Sunday, 19 May 2013

Reading Morris at School

On last night’s ‘Archive on 4’ programme on BBC Radio Four, we heard former Conservative MP Jill Knight (b.1923) recalling her schooldays at the King Edward Grammar School for Girls in Birmingham: ‘The English mistress was a keen Fabian and she gave us to study a book called News from Nowhere ... by William Morris. He describes how England will be when the golden age of Socialism has dawned. I read this book and I thought I had never read such utter rubbish in all my life, so I started writing essays and each week I fairly tore it to pieces. So my marks started to get lower and lower, and I thought, well, it’s not my English that’s at fault, it’s my opinion, and I’m not going to change my opinion, and at the end of term I came bottom of English instead of top.

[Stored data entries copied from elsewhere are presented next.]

Computed values

SrHfGeO5 (C2/c), holes / r2SCAN + SOC / S at carrier concentration 1e+18 cm⁻³ and T = 900 K 772 μV K⁻¹ / S at carrier concentration 1e+19 cm⁻³ and T = 900 K 574 μV K⁻¹ / S at carrier concentration 1e+20 cm⁻³ and T = 900 K 375 μV K⁻¹ / S at carrier concentration 1e+21 cm⁻³ and T = 900 K 177 μV K⁻¹
high-pressure clinoenstatite (MgSiO3) (C2/c), holes / HSE06 + SOC / S at carrier concentration 1e+18 cm⁻³ and T = 900 K 807 μV K⁻¹ / S at carrier concentration 1e+19 cm⁻³ and T = 900 K 609 μV K⁻¹ / S at carrier concentration 1e+20 cm⁻³ and T = 900 K 410 μV K⁻¹ / S at carrier concentration 1e+21 cm⁻³ and T = 900 K 211 μV K⁻¹
La3AgSnS7 (P63), electrons as charge carriers / r2SCAN + SOC / S at carrier concentration 1e+18 cm⁻³ and T = 900 K -748 μV K⁻¹ / S at carrier concentration 1e+19 cm⁻³ and T = 900 K -549 μV K⁻¹ / S at carrier concentration 1e+20 cm⁻³ and T = 900 K -351 μV K⁻¹ / S at carrier concentration 1e+21 cm⁻³ and T = 900 K -152 μV K⁻¹
PbPdF4 (I4/mcm), electrons as charge carriers / HSE06 + SOC / S at carrier concentration 1e+18 cm⁻³ and T = 900 K -664 μV K⁻¹ / S at carrier concentration 1e+19 cm⁻³ and T = 900 K -466 μV K⁻¹ / S at carrier concentration 1e+20 cm⁻³ and T = 900 K -275 μV K⁻¹ / S at carrier concentration 1e+21 cm⁻³ and T = 900 K -122 μV K⁻¹
YAg2ScO4 (P-3m1), holes / r2SCAN + SOC / S at carrier concentration 1e+18 cm⁻³ and T = 900 K 862 μV K⁻¹ / S at carrier concentration 1e+19 cm⁻³ and T = 900 K 664 μV K⁻¹ / S at carrier concentration 1e+20 cm⁻³ and T = 900 K 465 μV K⁻¹ / S at carrier concentration 1e+21 cm⁻³ and T = 900 K 267 μV K⁻¹
cubic perovskite NdAlO3 (Pm-3m), electrons / r2SCAN + SOC / S at carrier concentration 1e+18 cm⁻³ and T = 900 K -586 μV K⁻¹ / S at carrier concentration 1e+19 cm⁻³ and T = 900 K -389 μV K⁻¹ / S at carrier concentration 1e+20 cm⁻³ and T = 900 K -200 μV K⁻¹ / S at carrier concentration 1e+21 cm⁻³ and T = 900 K -64 μV K⁻¹
Y3In3TiS8 (R-3m), holes / r2SCAN + SOC (remark: The undoped crystal's own electrons and holes change the coefficient by 10 μV/K or more up to 10¹⁹ per cm³ at 300 K, up to 10¹⁹ at 600 K and up to 10²⁰ at 900 K, and the second set's often at heavier doping and lower temperature too. Those values hang on the gap, and on giving electrons and holes the same relaxation time. r2SCAN usually makes a gap too narrow. HSE06 gives these bands a gap of 0.30 eV) / S at carrier concentration 1e+18 cm⁻³ and T = 900 K 72 μV K⁻¹ / S at carrier concentration 1e+19 cm⁻³ and T = 900 K 78 μV K⁻¹ / S at carrier concentration 1e+20 cm⁻³ and T = 900 K 102 μV K⁻¹
SnF4 (I4/mmm), holes / r2SCAN + SOC / S at carrier concentration 1e+18 cm⁻³ and T = 900 K 927 μV K⁻¹ / S at carrier concentration 1e+19 cm⁻³ and T = 900 K 729 μV K⁻¹ / S at carrier concentration 1e+20 cm⁻³ and T = 900 K 530 μV K⁻¹ / S at carrier concentration 1e+21 cm⁻³ and T = 900 K 334 μV K⁻¹
wollastonite-type CaGeO3, electrons as charge carriers / HSE06 + SOC / S at carrier concentration 1e+18 cm⁻³ and T = 900 K -536 μV K⁻¹ / S at carrier concentration 1e+19 cm⁻³ and T = 900 K -340 μV K⁻¹ / S at carrier concentration 1e+20 cm⁻³ and T = 900 K -158 μV K⁻¹
δ1-LiZnPO4, holes / r2SCAN + SOC / S at carrier concentration 1e+18 cm⁻³ and T = 900 K 835 μV K⁻¹ / S at carrier concentration 1e+19 cm⁻³ and T = 900 K 637 μV K⁻¹ / S at carrier concentration 1e+20 cm⁻³ and T = 900 K 439 μV K⁻¹ / S at carrier concentration 1e+21 cm⁻³ and T = 900 K 240 μV K⁻¹
CdZn2S3 (Cc), electrons / r2SCAN + SOC / S at carrier concentration 1e+18 cm⁻³ and T = 900 K -424 μV K⁻¹ / S at carrier concentration 1e+19 cm⁻³ and T = 900 K -233 μV K⁻¹ / S at carrier concentration 1e+20 cm⁻³ and T = 900 K -85 μV K⁻¹
hexagonal RbZnF3, holes / HSE06 + SOC (remark: The holes are so heavy that they may hop rather than move in bands, which the calculation assumes) / S at carrier concentration 1e+18 cm⁻³ and T = 900 K 854 μV K⁻¹ / S at carrier concentration 1e+19 cm⁻³ and T = 900 K 656 μV K⁻¹ / S at carrier concentration 1e+20 cm⁻³ and T = 900 K 457 μV K⁻¹ / S at carrier concentration 1e+21 cm⁻³ and T = 900 K 256 μV K⁻¹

I didn’t know anything about these Socialist people or the Conservative people or what, but I decided I was on the other side. Been on the other side ever since’. So Morris’s marvellous utopia clearly doesn’t always have the benign political consequences that we tend to assume it does!

1 comment:

Tony Pinkney said...

The more positive - and hopefully more usual - schooldays response to 'News from Nowhere' is represented by G.D.H.Cole, who announced that at the age of 16 in 1905 he had been "converted, quite simply, by reading William Morris's 'News from Nowhere', which made me feel, suddenly and irrevocably, that there was nothing except a Socialist that it was possible for me to be'.